● **TASK DESCRIPTION**: Repeat the lines from the line with "energy σ [J/m2]" to the line with "thickness t = 4.2" in the listing below, keeping both end lines and adding nothing.

● **SUPPLIED ENTRIES**:
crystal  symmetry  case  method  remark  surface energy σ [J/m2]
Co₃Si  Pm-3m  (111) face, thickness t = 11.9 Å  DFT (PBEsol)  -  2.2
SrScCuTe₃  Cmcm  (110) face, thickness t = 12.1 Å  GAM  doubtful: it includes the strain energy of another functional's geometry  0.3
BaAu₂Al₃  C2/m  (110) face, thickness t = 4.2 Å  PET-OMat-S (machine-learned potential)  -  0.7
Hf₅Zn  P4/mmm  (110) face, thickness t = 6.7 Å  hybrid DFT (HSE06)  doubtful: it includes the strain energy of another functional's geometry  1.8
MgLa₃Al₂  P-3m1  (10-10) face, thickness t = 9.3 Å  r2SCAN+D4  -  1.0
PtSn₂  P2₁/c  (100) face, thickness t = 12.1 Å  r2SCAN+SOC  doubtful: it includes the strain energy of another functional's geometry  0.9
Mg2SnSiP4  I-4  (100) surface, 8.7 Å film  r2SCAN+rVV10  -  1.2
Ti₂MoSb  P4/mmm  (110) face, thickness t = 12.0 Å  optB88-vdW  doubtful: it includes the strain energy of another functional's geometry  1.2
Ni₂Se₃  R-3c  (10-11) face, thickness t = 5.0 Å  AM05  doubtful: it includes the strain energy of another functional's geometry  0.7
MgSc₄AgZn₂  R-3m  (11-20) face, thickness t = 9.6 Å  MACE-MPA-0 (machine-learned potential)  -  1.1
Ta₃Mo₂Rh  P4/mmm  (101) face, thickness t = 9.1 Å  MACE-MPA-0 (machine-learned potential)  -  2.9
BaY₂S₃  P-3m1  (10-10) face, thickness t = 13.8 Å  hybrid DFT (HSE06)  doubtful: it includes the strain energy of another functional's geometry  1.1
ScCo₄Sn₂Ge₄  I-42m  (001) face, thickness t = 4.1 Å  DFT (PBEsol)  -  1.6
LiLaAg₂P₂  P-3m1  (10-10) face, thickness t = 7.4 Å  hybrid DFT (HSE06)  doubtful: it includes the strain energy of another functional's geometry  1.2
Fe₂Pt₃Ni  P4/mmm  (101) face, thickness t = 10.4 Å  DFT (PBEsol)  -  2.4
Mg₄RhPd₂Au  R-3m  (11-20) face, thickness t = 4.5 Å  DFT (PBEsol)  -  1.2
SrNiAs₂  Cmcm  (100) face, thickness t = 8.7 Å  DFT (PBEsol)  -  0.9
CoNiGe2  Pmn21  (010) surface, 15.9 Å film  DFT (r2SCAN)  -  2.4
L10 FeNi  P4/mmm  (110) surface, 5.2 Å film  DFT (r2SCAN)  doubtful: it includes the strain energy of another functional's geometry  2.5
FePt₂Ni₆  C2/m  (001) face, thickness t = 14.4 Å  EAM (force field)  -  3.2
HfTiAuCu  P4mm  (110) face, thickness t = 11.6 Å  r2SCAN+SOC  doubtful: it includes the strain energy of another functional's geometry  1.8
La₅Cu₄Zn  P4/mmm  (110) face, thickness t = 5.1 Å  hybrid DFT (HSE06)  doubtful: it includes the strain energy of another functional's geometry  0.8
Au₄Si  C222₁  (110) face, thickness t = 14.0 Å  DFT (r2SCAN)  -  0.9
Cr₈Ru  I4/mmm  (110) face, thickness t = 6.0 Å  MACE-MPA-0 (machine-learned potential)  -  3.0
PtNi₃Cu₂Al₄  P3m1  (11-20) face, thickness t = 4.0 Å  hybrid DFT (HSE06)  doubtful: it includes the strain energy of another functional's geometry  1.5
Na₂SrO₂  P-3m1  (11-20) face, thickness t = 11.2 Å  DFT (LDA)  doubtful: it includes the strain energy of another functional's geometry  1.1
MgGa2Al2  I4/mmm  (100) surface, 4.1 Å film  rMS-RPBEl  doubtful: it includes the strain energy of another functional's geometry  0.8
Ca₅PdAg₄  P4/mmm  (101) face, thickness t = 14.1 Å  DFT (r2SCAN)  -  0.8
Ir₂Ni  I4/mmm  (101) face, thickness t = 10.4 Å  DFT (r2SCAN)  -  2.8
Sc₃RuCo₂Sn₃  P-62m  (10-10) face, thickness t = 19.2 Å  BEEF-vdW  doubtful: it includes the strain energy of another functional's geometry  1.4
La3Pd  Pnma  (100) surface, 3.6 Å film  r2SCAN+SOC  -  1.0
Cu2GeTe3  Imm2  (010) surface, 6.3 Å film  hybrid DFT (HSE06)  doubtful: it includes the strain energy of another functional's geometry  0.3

---

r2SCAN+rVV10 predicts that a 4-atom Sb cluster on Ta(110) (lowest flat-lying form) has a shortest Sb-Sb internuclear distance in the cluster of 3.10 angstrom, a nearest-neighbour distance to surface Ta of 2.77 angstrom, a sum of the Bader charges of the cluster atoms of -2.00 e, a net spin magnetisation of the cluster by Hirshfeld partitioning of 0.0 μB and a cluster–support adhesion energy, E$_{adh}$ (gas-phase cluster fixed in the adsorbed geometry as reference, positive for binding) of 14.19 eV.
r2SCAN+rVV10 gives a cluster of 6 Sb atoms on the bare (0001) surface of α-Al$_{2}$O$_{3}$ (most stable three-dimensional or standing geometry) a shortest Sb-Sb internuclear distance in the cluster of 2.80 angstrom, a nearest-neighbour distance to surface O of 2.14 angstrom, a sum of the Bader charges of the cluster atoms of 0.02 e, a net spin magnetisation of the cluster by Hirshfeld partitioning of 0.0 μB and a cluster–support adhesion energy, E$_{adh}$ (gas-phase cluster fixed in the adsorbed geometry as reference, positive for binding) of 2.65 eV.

--

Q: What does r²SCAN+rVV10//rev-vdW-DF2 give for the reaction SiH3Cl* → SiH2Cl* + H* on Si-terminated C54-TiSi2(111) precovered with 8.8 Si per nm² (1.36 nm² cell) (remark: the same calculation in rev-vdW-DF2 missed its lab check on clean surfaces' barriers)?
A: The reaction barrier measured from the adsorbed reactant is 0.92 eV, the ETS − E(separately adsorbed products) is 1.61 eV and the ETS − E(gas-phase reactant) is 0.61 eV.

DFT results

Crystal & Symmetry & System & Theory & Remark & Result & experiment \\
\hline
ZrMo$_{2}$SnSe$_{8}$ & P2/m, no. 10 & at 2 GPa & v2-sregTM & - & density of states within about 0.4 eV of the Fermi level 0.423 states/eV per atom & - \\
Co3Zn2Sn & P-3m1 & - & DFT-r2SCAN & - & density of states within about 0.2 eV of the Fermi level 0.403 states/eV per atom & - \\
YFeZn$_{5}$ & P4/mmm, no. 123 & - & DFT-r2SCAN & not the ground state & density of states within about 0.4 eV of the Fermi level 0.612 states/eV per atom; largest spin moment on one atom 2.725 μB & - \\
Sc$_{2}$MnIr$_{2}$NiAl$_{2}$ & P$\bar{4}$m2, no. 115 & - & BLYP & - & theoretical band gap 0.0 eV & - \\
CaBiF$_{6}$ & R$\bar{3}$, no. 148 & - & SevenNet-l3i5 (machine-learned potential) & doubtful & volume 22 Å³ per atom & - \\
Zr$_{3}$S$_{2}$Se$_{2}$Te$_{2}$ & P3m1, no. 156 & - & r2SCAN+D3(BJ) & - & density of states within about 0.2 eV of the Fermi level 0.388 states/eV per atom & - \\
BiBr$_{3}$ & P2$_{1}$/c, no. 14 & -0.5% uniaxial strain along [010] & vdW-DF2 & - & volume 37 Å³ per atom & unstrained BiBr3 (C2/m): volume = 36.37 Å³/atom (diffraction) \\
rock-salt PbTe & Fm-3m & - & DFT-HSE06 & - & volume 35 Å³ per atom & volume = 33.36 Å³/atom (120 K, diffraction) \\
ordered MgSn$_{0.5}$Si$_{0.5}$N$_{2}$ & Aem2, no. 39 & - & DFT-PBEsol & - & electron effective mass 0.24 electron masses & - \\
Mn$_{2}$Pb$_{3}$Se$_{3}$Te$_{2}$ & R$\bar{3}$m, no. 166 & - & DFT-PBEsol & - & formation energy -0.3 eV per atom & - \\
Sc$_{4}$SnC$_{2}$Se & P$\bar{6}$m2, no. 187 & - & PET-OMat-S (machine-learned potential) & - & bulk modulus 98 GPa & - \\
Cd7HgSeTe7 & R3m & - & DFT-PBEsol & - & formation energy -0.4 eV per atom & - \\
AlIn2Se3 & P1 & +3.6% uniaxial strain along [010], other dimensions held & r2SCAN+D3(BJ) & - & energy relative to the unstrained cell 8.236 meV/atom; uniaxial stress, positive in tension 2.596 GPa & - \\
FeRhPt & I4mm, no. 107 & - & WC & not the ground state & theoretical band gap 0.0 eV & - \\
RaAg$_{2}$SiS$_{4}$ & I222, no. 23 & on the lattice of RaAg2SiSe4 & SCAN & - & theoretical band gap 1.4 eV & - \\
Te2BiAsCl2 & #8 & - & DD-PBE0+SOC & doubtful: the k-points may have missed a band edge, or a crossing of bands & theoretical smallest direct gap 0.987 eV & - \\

● **RESULT OF THIS TASK**:
crystal  symmetry  case  method  remark  surface energy σ [J/m2]
Co₃Si  Pm-3m  (111) face, thickness t = 11.9 Å  DFT (PBEsol)  -  2.2
SrScCuTe₃  Cmcm  (110) face, thickness t = 12.1 Å  GAM  doubtful: it includes the strain energy of another functional's geometry  0.3
BaAu₂Al₃  C2/m  (110) face, thickness t = 4.2 Å  PET-OMat-S (machine-learned potential)  -  0.7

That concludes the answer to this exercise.